▸ Study text:
Discussion RDNA 5 / UDNA (CDNA Next) speculation

Tachyonism · Monday at 12:43 AM

marees said:
RGT on L1 cache pooling/sharing & reduced L2 cache & lack of infinity cache

https://twitter.com/x/status/2015463229980393612

"Patent leak" lol.

marees · Monday at 9:29 AM

wayner. said:
Yes, that’s correct. LLVM has a roughly 6-month release cycle. If AMD misses contributing or integrating for one release, the next official release opportunity would be about 6 months later. So missing a deadline can introduce a half-year delay for official inclusion.

so the question is what did they hope to achieve in these 6 months of H1-2026

Some testing of hardware ?? why does that need LLVM updates ???

Win2012R2 · Monday at 10:14 AM

marees said:
Some testing of hardware ?? why does that need LLVM updates ???

Perfecting drivers? Only I don't think they committed anywhere near the stuff for this, maybe it's just somebody to collect bonus for shipping LLVM enablement on time and budget.

marees · Monday at 3:32 PM

so the target is September 2026 ???

▸ What this task involves:
Use the RDNA 5 / UDNA thread to answer these:
1. What does the post by Tachyonism say in reply to the quote about L1 cache pooling/sharing?
2. Roughly how long is LLVM's release cycle, according to wayner.?
3. Which month and year does marees ask about as the target in the post from Monday at 3:32 PM?

▸ Data block:
["Ta", 0.6256, 0.108, 0.8743], ["O", 0.6665, 0.843, 0.9627], ["Ta", 0.7451, 0.5544, 0.7465], ["O", 0.8428, 0.6945, 0.6552], ["Ta", 0.0125, 0.8093, 0.9376], ["La", 0.0031, 0.1525, 0.924], ["O", 0.1052, 0.8589, 0.8512], ["Ta", 0.2343, 0.4841, 0.8642], ["La", 0.3397, 0.6223, 0.7732]]}, "definitions": "The barrier for holes is the channel's valence edge less the insulator's, and that for electrons is the insulator's conduction edge less the channel's. By our own rule, the glass's valence edge passes over one filled level for every 20 anions, which in oxides usually puts it 0.2 to 0.7 eV under the highest, and with nitrogen can put it further. Its conduction edge passes over up to as many empty levels that are spread over fewer than ten atoms.", "run_times": ["r²SCAN and HSE06 on the channel's crystal (8 atoms): 8 s on 16 vCPUs (Intel Xeon).", "melt, quench and vibrations of the glass with PET-MAD, 6 runs (99 atoms): 1,516 to 1,708 s each on 4 vCPUs (AMD EPYC).", "r²SCAN relaxation of the glass in the DFT code, 6 runs (99 atoms): 224 to 492 s each on 16 vCPUs (AMD EPYC, Intel Xeon).", "levels of the glass in the DFT code, once with HSE06 and twice with dielectric-dependent PBE0, 6 runs (99 atoms): 242 to 679 s each on 16 vCPUs (AMD EPYC, Intel Xeon).", "melt and quench of the insulator on the channel with PET-MAD, 10 runs (269 atoms): 747 to 1,552 s each on 16 vCPUs (AMD EPYC, Intel Xeon).", "r²SCAN relaxation of the stack in the DFT code, 10 runs (365 atoms): 240 to 671 s each on 16 vCPUs (AMD EPYC, Intel Xeon)."]}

▸ Exercise answer:
1. "Patent leak" lol.
2. Roughly 6 months.
3. September 2026.